Kofi is a handsome, ambitious young man when the play begins. He falls in love with Anowa and is overjoyed when she agrees to marry him and leave Yebi. He works hard and does whatever he can to make Anowa happy. However, once they suspect that they cannot have children, he throws himself into the more achievable goal of growing his business. If he cannot give Anowa a child, he will give her wealth and luxury. Kofi’s success leads to an elevated opinion of himself, but his ostentatious displays of wealth are presented as crass naiveté rather than true narcissism, particularly when it is revealed that he suffers from great personal insecurity about his impotence. Kofi falls in love with Anowa because of her fiery independence and great beauty. But eventually, he sees himself as being used as a means to an end: the bearing of children. He comes to define himself as Anowa defines him—as something broken, less than a man. Rather than live in the village after his public humiliation, he commits suicide. Kofi serves as a composite of the male ego, the entrepreneurial spirit, and the moral contortions required to use slave labor to better one’s own situation.
Badua is Anowa’s mother. She spends Phase 1 in perpetual frustration over her daughter’s stubbornness. Badua wishes that Anowa would follow in her footsteps as a wife and mother. Even though she bickers good-naturedly with her husband, Badua seems happy. The complication lies in the fact that her happiness may stem from the traditionally diminished status of African women that the author describes. If Badua is happy because she is somewhat subservient to the whims of her husband, is this real happiness? Badua aspires to her daughter’s happiness, but also wishes to steer Anowa’s aspirations into traditional ideas of fulfillment. Her ideas align closely with those of the Old Woman. When Anowa eventually dies, it is difficult to imagine that Badua does not blame herself for her own perceived failings as a mother.
Osam’s outlook on his daughter is similar to that of the Old Man. He does not see the raising of daughters—or participating in their matchmaking—to be his responsibility. In part, it is his hands-off approach that allows Anowa to run away with Kofi. Even though he espouses personal independence, once Anowa has died, he feels the same parental failure as Badua. He is a less developed character than the women in the play, largely because the men in Anowa are presented as static objects who are used to having their needs met by women.
The Old Man presents one half of the pair that serves as the Chorus in Anowa. He and the Old Woman act as the play’s editorializing figures. They evaluate the events they witness and speculate as to their causes. The Old Man is a plausible version of what a future Osam could be. He has obviously seen and experienced tragedy, but retains a belief in personal agency and the empowerment of women. He prefers to wait and think before pronouncing final judgments on the causes of the play’s tragedies and believes that society often shares responsibility for the actions of its individuals.

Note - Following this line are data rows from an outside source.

DFT results

formula & theory & remark & result \\
\hline
Mg(0001) deposited on SrTiN$_2$(001) & r2SCAN+rVV10 & this method failed a lab check: work of separation & ideal work of separation 0.76 J/m^2 \\
Pbam Bi2Al4O9(010) on F-43m ScPdSb(110) & r2SCAN+rVV10 & - & ideal work of separation 0.72 J/m^2; shortest distance across the interface 1.87 Å; interfacial dipole shift -0.09 eV \\
Cu(111) on TiO2(110) (brookite structure) & r2SCAN+rVV10 & this method failed a lab check: a work of adhesion's change between two substrates & ideal work of separation 0.77 J/m^2; min(W$_{sep}$, 2γ_metal) 0.77 J/m^2; wetting angle θ 126 deg \\
CdCl$_2$(0001) deposited on CdO(100) & r2SCAN+rVV10 & - & ideal work of separation 0.35 J/m^2; shortest distance across the interface 2.98 Å; interfacial dipole shift -0.41 eV \\
Sb(0001) on top of rutile-type ZnF$_2$(100) & r2SCAN+rVV10 & this method failed a lab check: a work of adhesion's change between two substrates & ideal work of separation 0.22 J/m^2; min(W$_{sep}$, 2γ_metal) 0.22 J/m^2; wetting angle θ 105 deg \\
Ta$_3$AlC$_2$(0001) deposited on Na$_2$Se(111) & r2SCAN+rVV10 & this method failed a lab check: work of separation & ideal work of separation 0.92 J/m^2 \\
P63/m Nb3Te4(10-10) on Pna21 MgSiN2(010) & r2SCAN+rVV10 & this method failed a lab check: work of separation & ideal work of separation 1.06 J/m^2 \\
Cu$_2$CdSiSe$_4$(010) deposited on BaZnOS(001) & r2SCAN+rVV10 & - & ideal work of separation 0.49 J/m^2; shortest distance across the interface 2.26 Å; interfacial dipole shift 0.67 eV \\
Pd(111) on top of sinoite-type Si$_2$N$_2$O(010) & r2SCAN+rVV10 & this method failed its lab check & ideal work of separation 2.10 J/m^2; min(W$_{sep}$, 2γ_metal) 2.10 J/m^2; wetting angle θ 84 deg \\
Er(0001) deposited on NbRh$_3$(111) & r2SCAN+rVV10 & - & ideal work of separation 4.23 J/m^2; shortest distance across the interface 2.59 Å; work function difference (film minus the substrate) -1.67 eV \\
La$_2$O$_2$Se(0001) deposited on ZnSiO$_3$(100) & r2SCAN+rVV10 & - & ideal work of separation 1.33 J/m^2; shortest distance across the interface 1.87 Å; interfacial dipole shift -0.37 eV \\
TlInSe$_2$(100) deposited on SrUO$_4$(01$\bar{1}$2) & r2SCAN+rVV10 & - & ideal work of separation 0.40 J/m^2; shortest distance across the interface 2.50 Å; interfacial dipole shift 0.84 eV \\
InGaN$_2$(100) [wurtzite (11-20)] deposited on perovskite CaSnO$_3$(010) & r2SCAN+rVV10 & - & ideal work of separation 3.10 J/m^2; shortest distance across the interface 2.10 Å; interfacial dipole shift -0.33 eV \\
bilayer La$_2$I$_5$ & r2SCAN+rVV10 & - & W$_{sep}$ 0.22 J/m^2; interlayer shear stiffness 15.0 GPa/nm; vertical separation Δz from the lower layer's top atom to the upper layer's bottom atom 1.748 Å \\
Fm-3m LaSe(100) on Pnma Mg2SiO4(100) & r2SCAN+rVV10 & this method failed a lab check: work of separation & ideal work of separation 0.73 J/m^2 \\
Al(110) deposited on AlF$_3$(10$\bar{1}$4) & r2SCAN+rVV10 & this method failed a lab check: work of separation & ideal work of separation 0.59 J/m^2 \\
Al(111) on YF3(010) (β-YF3 structure) & r2SCAN+rVV10 & this method failed a lab check: a work of adhesion's change between two substrates & ideal work of separation 0.27 J/m^2; min(W$_{sep}$, 2γ_metal) 0.27 J/m^2; wetting angle θ 138 deg \\
Lu(0001) deposited on cubic ZrO$_2$(111) & r2SCAN+rVV10 & this method failed a lab check: work of separation & ideal work of separation 2.47 J/m^2 \\
CuAl(001) deposited on CsO(011) & r2SCAN+rVV10 & this method failed a lab check: work of separation & ideal work of separation 0.45 J/m^2 \\
Fm-3m Pb(110) on Fm-3m CoO(100) & r2SCAN+rVV10 & this method failed a lab check: work of separation & ideal work of separation 0.68 J/m^2 \\
BP(110) deposited on AlP(110) & r2SCAN+rVV10 & - & ideal work of separation 1.84 J/m^2; shortest distance across the interface 1.96 Å; interfacial dipole shift 0.90 eV \\
Cr$_3$Si(100) deposited on ZnP$_2$(001) & r2SCAN+rVV10 & this method failed a lab check: work of separation & ideal work of separation 2.45 J/m^2 \\
I-42d AgAlTe2(110) on R-3 BaSnF6(01-12) & r2SCAN+rVV10 & - & ideal work of separation 0.44 J/m^2; shortest distance across the interface 1.78 Å; interfacial dipole shift 0.00 eV \\
Fd-3m YRh2(111) on P-6m2 InSe(0001) & r2SCAN+rVV10 & this method failed a lab check: work of separation & ideal work of separation 1.77 J/m^2 \\
SrCN$_2$(01$\bar{1}$2) deposited on TiO$_2$(112) (I4$_1$/amd) & r2SCAN+rVV10 & - & ideal work of separation 0.75 J/m^2; shortest distance across the interface 2.05 Å; interfacial dipole shift -2.17 eV \\
Fm-3m Li2S(111) on Fm-3m Rb2PtCl6(111) & r2SCAN+rVV10 & - & ideal work of separation 0.36 J/m^2; shortest distance across the interface 2.60 Å; interfacial dipole shift -0.14 eV \\
Im-3m Nb(111) on P-1 In4Sn3O12(001) & r2SCAN+rVV10 & this method failed a lab check: work of separation & ideal work of separation 3.83 J/m^2 \\
F-43m ZnSe(110) on P63/mmc MoSe2(0001) & r2SCAN+rVV10 & - & ideal work of separation 0.24 J/m^2; shortest distance across the interface 3.54 Å; interfacial dipole shift 0.02 eV \\
Co$_2$AlSi$_2$(11$\bar{2}$0) deposited on Sc$_3$InN(100) & r2SCAN+rVV10 & - & ideal work of separation 2.77 J/m^2; shortest distance across the interface 1.97 Å; work function difference (film minus the substrate) 1.63 eV \\
HfC(100) deposited on Pd$_2$Si(0001) & r2SCAN+rVV10 & - & ideal work of separation 2.77 J/m^2; shortest distance across the interface 1.88 Å; work function difference (film minus the substrate) -0.43 eV \\
TmNiSb(110) deposited on K$_3$Bi(10$\bar{1}$0) & r2SCAN+rVV10 & - & ideal work of separation 0.69 J/m^2; shortest distance across the interface 2.79 Å; interfacial dipole shift 2.18 eV \\
Ge$_2$Sb$_2$Te$_5$(0001) deposited on GeSb$_2$Te$_4$(0001) & r2SCAN+rVV10 & - & ideal work of separation 0.34 J/m^2; shortest distance across the interface 3.89 Å; interfacial dipole shift -0.01 eV \\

The Old Woman is more close-minded and reductive than the Old Man, her counterpart. She holds Anowa responsibility for not only Kofi’s death, but Anowa’s own fatal tragedy. She believes that if Anowa had just behaved like a proper women, all of the death and sorrow could have been avoided. It is implied that the Old Woman lived a traditional African woman’s life, and holds herself as an example of the wisdom of doing so. To suggest that Anowa might have done what was best for herself—even though the results are tragic—would imply that perhaps the Old Woman could have lived her own life differently. Regretting the past is an admission of one’s own fallibility, and the Old Woman is perhaps the only character in the play who has no doubts. She believes that women are inferior to men, that they should know their place, and that true happiness comes only from submitting to societal norms. If progress is only achieved through the tumult of breaking from custom, she wants no part of it.